Essex launches toolkit to improve mental health in the workplace

  • Date

    Wed 19 Jun 19

Photo of Dr Maria Hudson

A toolkit designed to improve policy and practice in the management of mental health in the workplace is being launched by Essex Business School.

A toolkit designed to improve policy and practice in the management of mental health in the workplace is being launched by Essex Business School.

According to NHS England, mental illness is the largest single cause of disability in the UK, and workplaces are key contributors to our mental health.

The toolkit advocates institutional change and more progressive tactics in the inclusion and recognition of people with varying mental health needs in the workplace.

The information within the kit is based on case studies and insights from employers from the public, private and social enterprise sectors in Essex and the surrounding areas.

Brentwood Community Print, a community interest company working with people recovering from mental illness, was a key partner in the process, feeding their first-hand experience into the kit’s discussion exercises.

The kit urges employers to note the benefits of having someone with lived mental health experience on the team, and the importance of creating an environment where an employee can disclose their mental health condition right at the start of their employment.

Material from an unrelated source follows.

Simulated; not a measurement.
{"formula": "BaMg2MnSe4", "space_group": "Cmcm", "property": "orbital make-up of the electronic states", "method": {"name": "r²SCAN+rVV10, with Löwdin's projections of the states", "program": "our DFT code", "known_error": "In our tests on 61 crystals, our DFT code and VASP agreed within 0.05 eV on a centre and 1 point on a share nine times in ten, but another choice of orbitals often changes a share by 10 to 60% of itself, and typically moves a centre by 0.1 eV, or by 0.3 for an early metal's d and 0.7 for a metal's p."}, "notes": ["Our DFT code projects the states on free atoms' orbitals, made orthogonal by Löwdin's method, and our own script averages over energy, so counts and shares are approximate.", "A shell's centre is the mean energy of the middle 80% of its filled states, over all its element's atoms, and its marks are the means around their 10% and 90% points. Its count includes its share of the bonds, so a formally empty shell has one too.", "Energies are from the valence-band top, and states are counted down to −12 eV, or −17 for Ba 5p and Se 4p. A shell may have gaps between its marks, so its centre is a mean and needn't be a level. Weight in a distant band can pull a mark far out, and the centre too.", "The shares of the highest filled and the lowest empty state are means over any states that are degenerate with them. Those within 0.3 eV can differ, since a flatter band nearby can outweigh that state.", "The rest of the states lies in shells that aren't named, such as most elements' outer s, or in no orbital, as between the atoms. Most metals' empty p shells aren't projected on, so their neighbours' counts and shares take in part of that weight.", "The empty d shell of Ba is projected on for the shares, and not for the counts.", "The d shell of Ba is wide enough to take in part of the neighbours' states, so its weight in the filled states can be too high.", "These states are calculated without spin–orbit coupling, which would split Ba 5p and Se 4p.", "The remaining notes are on the crystal's structure and ground state.", "Without a U, the gap in r²SCAN+rVV10 of a compound with moments on an open d shell can be several times too narrow.", "r²SCAN+rVV10 can choose the wrong magnetic order, or give one to a crystal that really has none."], "structure": {"cell": {"a": 4.092, "b": 13.781, "c": 13.846}, "sites": [["Ba", "4c", 0, 0.1216, 0.25], ["Mg", "8f", 0, 0.3746, 0.0499], ["Mn", "4c", 0, 0.8447, 0.25], ["Se", "4a", 0, 0, 0], ["Se", "4c", 0, 0.4431, 0.25], ["Se", "8f", 0, 0.2594, 0.607]], "relaxed_in": "r²SCAN+rVV10", "starting_structure": "a calculated one from the Alexandria database"}, "values": {"filled_shells": {"Ba 5p": {"electrons_per_atom": 6.0, "centre_eV": -12.61, "lower_mark_eV": -13.5, "upper_mark_eV": -11.8}, "Mn 3d": {"electrons_per_atom": 5.4, "centre_eV": -2.58, "lower_mark_eV": -4.0, "upper_mark_eV": -0.6}, "Se 4p": {"electrons_per_atom": 5.3, "centre_eV": -2.2, "lower_mark_eV": -4.1, "upper_mark_eV": -0.6}}, "shares_within_0.3_eV_of_the_valence_band_top_percent": {"Se 4p": 73, "Mn 3d": 21, "Ba 5d": 3, "the rest": 4}, "shares_within_0.3_eV_of_the_conduction_band_bottom_percent": {"Mn 3d": 43, "Ba 5d": 38, "Se 4p": 5, "the rest": 15}, "shares_of_the_highest_filled_state_percent": {"Se 4p": 78, "Mn 3d": 17, "Ba 5d": 2, "the rest": 3}, "shares_of_the_lowest_empty_state_percent": {"Ba 5d": 52, "Mn 3d": 29, "Se 4p": 4, "the rest": 14}}, "ground_state": {"method": "r²SCAN+rVV10", "program": "our DFT code", "energy_above_hull_meV_per_atom": 83, "magnetic_order": "antiferromagnetic"}, "notes_on_the_results": {"notes": ["The highest energy at which Ba 5p holds most of the states is −12.27 eV, with no empty range between that and the next filled states."]}, "run_times": {"this_property": ["Our DFT code, r²SCAN+rVV10 single point with density of states, 2 runs (32 atoms, 48 k-points, 224-point k-mesh for the density of states, spin-polarised): 8.5 to 9.8 min each on 16 vCPUs (AMD EPYC).", "Of these, the runs added for the analysis of the shells (methods run: r²SCAN+rVV10) used 2.6 vCPU-hours.", "Of these, the runs added for the analysis of the band edges (methods run: r²SCAN+rVV10) used 2.3 vCPU-hours.", "A calculation may also rest on runs that weren't added for it."]}}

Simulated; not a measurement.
{"formula": "Cu2InO4", "space_group": "I4_1/a", "property": "electronic permittivity and Born charges", "method": {"name": "HSE06 perturbation theory, with the ions held, on the structure from r²SCAN, in its magnetic order and averaged over that order's domains", "program": "dft", "known_error": "In our tests of HSE06 on 15 magnetic insulators, beside four in which it gave no value or didn't finish, the electronic permittivity was typically 6% from the measured one, and no crystal's mean error was much over 10%, except in two compounds of Eu, whose values were 20 and 51% too high."}, "notes": ["The indices and the reflectance, at normal incidence, hold well below the gap and above the vibrations, and the polarisability is by Clausius and Mossotti's relation. A single permittivity is a mean over directions, and the single index and the reflectance follow from the mean electronic permittivity. The principal indices are listed lowest first, and the birefringence is their spread.", "Tensors have x along a and y in the plane of a and b, and a Born tensor is that of the atom at its site's listed position, with a row for each direction of the field.", "The structure's stability wasn't tested in HSE06.", "The remaining notes are on the crystal's structure and ground state.", "r²SCAN can choose the wrong magnetic order, or give one to a crystal that really has none."], "caution": "Some of these results are doubtful; see the notes after them.", "values": {"electronic_permittivity": 6.48, "refractive_index": 2.55, "principal_refractive_indices": [2.422, 2.422, 2.778], "birefringence": 0.356, "reflectance_below_the_gap": 0.19, "electronic_polarisability_Å3_per_formula_unit": 11.1, "electronic_permittivity_tensor": [[5.87, 0, 0], [0, 5.87, 0], [0, 0, 7.72]], "born_charges_e": [{"site": "Cu", "mean": 1.83, "tensor": [[2.33, 0.39, -0.21], [0.3, 1.06, 0.18], [0.15, 0.09, 2.1]]}, {"site": "In", "mean": 3.88, "tensor": [[3.93, -0.13, 0], [0.13, 3.93, 0], [0, 0, 3.77]]}, {"site": "O", "mean": -1.89, "tensor": [[-1.6, -0.01, 0.49], [-0.02, -2.07, -0.29], [0.27, -0.13, -1.99]]}]}, "structure": {"origin_choice": 2, "cell": {"a": 5.503, "c": 9.534}, "sites": [["Cu", "8c", 0, 0, 0], ["In", "4b", 0, 0.25, 0.625], ["O", "16f", 0.1556, 0.0484, 0.8257]], "relaxed_in": "r²SCAN", "starting_structure": "a calculated one, made by putting other elements into a structure from the Materials Project or the Crystallography Open Database and relaxing it with the learned potential PET-OMat"}, "ground_state": {"method": "r²SCAN", "program": "dft", "energy_above_hull_meV_per_atom": 2, "magnetic_order": "antiferromagnetic"}, "notes_on_the_results": {"notes": ["Where the gap without exact exchange is narrow or closed, as it is here, HSE06's electronic permittivity can be far off.", "The remaining notes are on the crystal's structure and ground state.", "In its magnetic order, a distortion strains the crystal by up to 1.8% and shifts atoms by up to 0.04 Å, which is averaged out in the structure that is given.", "Without a U, the gap in r²SCAN of a compound with moments on an open d shell can be several times too narrow."]}, "run_times": {"this_property": ["HSE06 single point (14 atoms, 60 k-points, spin-polarised): 42 s on 16 vCPUs (AMD EPYC).", "HSE06 DFPT permittivity and Born charges with their ground state, 2 runs (14 atoms, spin-polarised): 24 min (60 k-points) and 80 min (224 k-points) on 32 vCPUs (AMD EPYC).", "PBEsol+U single point, 4 runs (14 atoms, spin-polarised): from 7 s (32 k-points, light settings) to 17 s (75 k-points) on 4 vCPUs (AMD EPYC), summing to 49 s.", "PBEsol+U single point (14 atoms, 256 k-points, spin-polarised): 15 s on 16 vCPUs (AMD EPYC).", "PBEsol+U search for the lowest filling of the orbitals, 2 runs (14 atoms, 16 k-points, spin-polarised, light settings): 6 to 11 s each on 4 vCPUs (AMD EPYC).", "PBEsol+U single point with band energies, 3 runs (14 atoms, 256 k-points, spin-polarised): from 16 s (bands at 60 k-points) to 44 s (bands at 445 k-points) on 16 vCPUs (AMD EPYC), summing to 82 s.", "Together these used 56 vCPU-hours."]}}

It goes on to illustrate how good leadership and governance is required to allow that person to put their experience to good use – both in the education of the team around them and in dealing with external clients facing similar issues.

It also drills down to look at the stigma surrounding mental health, the role of stress and pressure, practical initiatives that can be taken to foster a more positive view of mental health in the workplace, and what someone returning to work after a period of mental illness may need.

Dr Maria Hudson, from Essex Business School, developed the kit. She used ‘action-learning’ approaches to bring small groups together to discuss and address organisational challenges that were often complex, by meeting regularly and working collectively.

Dr Hudson said: “This toolkit was borne out of a need to share and communicate to employers all we had learned through the action-learning set.

“During the action-learning phase we met with five organisations on a regular basis, across a one year period.

“Through that we learned about how empowering it can be for employers from different organisations and sectors to come together to share and discuss their policy, practice and challenges in the management of mental health at work.

“While it was invaluable to talk, it was also important to use the conversations as a platform for making real changes in the workplace.

“My hope is that the discussion based approach used in our kit will encourage employers to bring colleagues together to explore the management of mental health at work -  both what is working well and what is not.

“I hope that employers can draw on the resources to make the next step to thinking about how policy and practice might be improved, and then implement changes that may help secure the improvements, meaning this project will have a progressive impact on working lives”

In 2016 Dr Hudson undertook a research project for the Advisory, Conciliation and Arbitration Service (ACAS) on the Management of Mental Health at Work. Using employer case studies she developed examples of better practice and mapped challenges in the management of mental health at work. Her report was published in 2016.

Funded by the Economic and Social Research Council (ESRC) Impact Acceleration Account, Dr Hudson then went on to establish the action-learning set in 2017.